_Selected excerpt_

BEGIN

Generating controlled load on Linux CPU cores using just C!

Описание к видео Generating controlled load on Linux CPU cores using just C!

Hi,
in this video we are going to discus an approach to generate controlled load on all or selected CPU cores present in our Linux system and then implement a tiny C program/tool to actually do it. Here by load I mean CPU utilization that is the CPU utilization percentages we see per core when we run htop in our terminal. Also by controlled I mean we will try to generate a specific load percentage for a given amount of time. For example something like 60% cpu utilization for all or some of the cores for lets say 30 seconds.
In reality we already have a very popular tool called stress-ng to achieve the same thing however I wanted to find out how we can generate such controlled CPU load from scratch and hence thought of implementing something similar.
Some of the interesting things we will be discussing in this video are the sysconf API which lets us query system parameters at runtime, the gettimeofday API in C which let us get precision timestamp, the nanosleep API and the awesome sched_setaffinity system call which allows us to pin process to a particular CPU core in Linux.

Hope you will like this video and also do let me know in the comments what approach you would have taken to generate such CPU load in Linux.

END

_What to do_
According to the video description about generating controlled CPU load on Linux, which system call allows a process to be pinned to a particular CPU core?

_Extracted data_
BEGIN

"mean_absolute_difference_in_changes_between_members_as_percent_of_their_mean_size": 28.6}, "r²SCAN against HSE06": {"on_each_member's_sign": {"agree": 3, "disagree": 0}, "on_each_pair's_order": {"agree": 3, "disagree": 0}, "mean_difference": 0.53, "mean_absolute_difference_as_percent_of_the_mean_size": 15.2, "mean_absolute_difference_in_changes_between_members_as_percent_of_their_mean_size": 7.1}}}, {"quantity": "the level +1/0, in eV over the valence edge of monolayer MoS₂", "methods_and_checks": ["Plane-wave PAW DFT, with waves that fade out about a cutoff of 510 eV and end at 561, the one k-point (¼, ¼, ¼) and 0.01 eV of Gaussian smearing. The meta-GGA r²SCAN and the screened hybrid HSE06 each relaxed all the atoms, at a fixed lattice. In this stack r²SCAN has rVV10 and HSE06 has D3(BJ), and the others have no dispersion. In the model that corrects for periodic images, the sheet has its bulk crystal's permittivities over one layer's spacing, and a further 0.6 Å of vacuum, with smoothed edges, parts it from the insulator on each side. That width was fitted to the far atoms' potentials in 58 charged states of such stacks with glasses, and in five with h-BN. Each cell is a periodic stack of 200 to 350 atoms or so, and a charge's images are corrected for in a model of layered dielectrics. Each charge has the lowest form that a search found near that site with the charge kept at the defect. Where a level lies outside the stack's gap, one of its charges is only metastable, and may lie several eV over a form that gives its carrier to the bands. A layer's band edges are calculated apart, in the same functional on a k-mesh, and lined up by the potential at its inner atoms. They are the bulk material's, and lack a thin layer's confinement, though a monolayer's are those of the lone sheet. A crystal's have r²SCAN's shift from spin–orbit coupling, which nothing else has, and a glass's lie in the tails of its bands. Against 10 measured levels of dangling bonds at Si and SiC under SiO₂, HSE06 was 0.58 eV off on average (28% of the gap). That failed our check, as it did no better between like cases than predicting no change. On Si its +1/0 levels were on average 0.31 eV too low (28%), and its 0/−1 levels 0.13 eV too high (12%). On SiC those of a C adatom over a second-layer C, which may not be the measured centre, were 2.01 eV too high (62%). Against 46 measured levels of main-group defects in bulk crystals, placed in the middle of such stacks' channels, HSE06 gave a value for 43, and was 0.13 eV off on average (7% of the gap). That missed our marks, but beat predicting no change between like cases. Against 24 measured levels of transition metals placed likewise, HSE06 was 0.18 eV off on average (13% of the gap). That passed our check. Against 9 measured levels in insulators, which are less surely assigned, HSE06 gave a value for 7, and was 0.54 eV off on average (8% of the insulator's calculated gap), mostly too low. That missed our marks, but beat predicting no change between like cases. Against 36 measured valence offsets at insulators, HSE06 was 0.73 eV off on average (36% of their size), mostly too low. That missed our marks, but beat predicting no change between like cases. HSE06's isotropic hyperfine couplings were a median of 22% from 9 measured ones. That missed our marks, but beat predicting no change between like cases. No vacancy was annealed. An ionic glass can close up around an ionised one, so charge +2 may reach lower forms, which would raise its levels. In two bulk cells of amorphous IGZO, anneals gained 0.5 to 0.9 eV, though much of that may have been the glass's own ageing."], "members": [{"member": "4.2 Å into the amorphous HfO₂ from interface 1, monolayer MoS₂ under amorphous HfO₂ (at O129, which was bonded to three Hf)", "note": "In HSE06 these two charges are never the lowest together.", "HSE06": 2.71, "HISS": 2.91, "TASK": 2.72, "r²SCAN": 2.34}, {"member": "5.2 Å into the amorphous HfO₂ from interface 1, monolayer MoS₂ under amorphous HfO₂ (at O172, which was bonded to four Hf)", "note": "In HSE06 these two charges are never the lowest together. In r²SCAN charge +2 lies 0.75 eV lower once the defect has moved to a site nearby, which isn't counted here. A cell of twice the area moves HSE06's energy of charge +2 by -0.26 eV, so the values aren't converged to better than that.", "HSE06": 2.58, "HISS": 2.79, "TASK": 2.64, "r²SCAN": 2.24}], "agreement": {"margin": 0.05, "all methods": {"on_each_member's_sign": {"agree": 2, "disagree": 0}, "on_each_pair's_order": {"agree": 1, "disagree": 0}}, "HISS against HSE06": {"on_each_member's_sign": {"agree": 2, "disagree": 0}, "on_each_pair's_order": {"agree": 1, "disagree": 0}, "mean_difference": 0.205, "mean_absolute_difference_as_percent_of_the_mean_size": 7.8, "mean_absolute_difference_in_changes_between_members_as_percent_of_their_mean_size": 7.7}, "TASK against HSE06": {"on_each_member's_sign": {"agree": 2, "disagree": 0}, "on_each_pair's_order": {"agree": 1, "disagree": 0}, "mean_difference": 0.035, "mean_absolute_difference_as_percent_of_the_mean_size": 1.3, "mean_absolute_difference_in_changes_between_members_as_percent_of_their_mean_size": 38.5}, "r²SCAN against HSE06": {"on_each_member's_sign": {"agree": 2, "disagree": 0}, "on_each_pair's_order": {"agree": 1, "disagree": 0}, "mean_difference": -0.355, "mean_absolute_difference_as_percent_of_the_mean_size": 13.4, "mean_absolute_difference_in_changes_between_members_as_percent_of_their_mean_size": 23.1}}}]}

END
BEGIN

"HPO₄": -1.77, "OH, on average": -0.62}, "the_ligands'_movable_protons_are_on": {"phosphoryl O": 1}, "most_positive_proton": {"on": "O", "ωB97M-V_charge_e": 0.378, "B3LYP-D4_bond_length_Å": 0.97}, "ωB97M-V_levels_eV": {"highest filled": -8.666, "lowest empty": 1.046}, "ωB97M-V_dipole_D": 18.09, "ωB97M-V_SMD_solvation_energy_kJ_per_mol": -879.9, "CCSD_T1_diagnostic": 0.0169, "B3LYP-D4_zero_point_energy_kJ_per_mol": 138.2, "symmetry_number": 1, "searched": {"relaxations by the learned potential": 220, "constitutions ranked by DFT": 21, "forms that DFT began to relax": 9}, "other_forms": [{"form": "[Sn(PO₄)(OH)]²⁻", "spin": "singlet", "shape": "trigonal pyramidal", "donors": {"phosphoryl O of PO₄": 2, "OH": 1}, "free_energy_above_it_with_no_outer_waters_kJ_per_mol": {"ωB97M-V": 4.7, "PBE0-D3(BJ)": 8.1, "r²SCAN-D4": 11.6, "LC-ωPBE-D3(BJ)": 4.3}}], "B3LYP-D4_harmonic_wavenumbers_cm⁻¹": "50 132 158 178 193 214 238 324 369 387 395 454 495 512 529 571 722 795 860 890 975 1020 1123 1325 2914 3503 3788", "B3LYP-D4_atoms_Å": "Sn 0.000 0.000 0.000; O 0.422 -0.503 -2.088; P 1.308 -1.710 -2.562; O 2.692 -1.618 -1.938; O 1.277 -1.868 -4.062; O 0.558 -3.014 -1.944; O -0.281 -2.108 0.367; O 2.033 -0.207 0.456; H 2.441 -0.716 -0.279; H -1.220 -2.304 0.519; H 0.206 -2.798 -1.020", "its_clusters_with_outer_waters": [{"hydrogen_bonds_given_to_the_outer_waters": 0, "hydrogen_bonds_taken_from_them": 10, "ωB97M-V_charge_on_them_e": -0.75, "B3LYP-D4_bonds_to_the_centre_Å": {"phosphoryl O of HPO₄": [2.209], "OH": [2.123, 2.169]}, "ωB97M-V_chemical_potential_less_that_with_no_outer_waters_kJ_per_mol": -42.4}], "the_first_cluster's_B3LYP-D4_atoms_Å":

END

_Answer below_
sched_setaffinity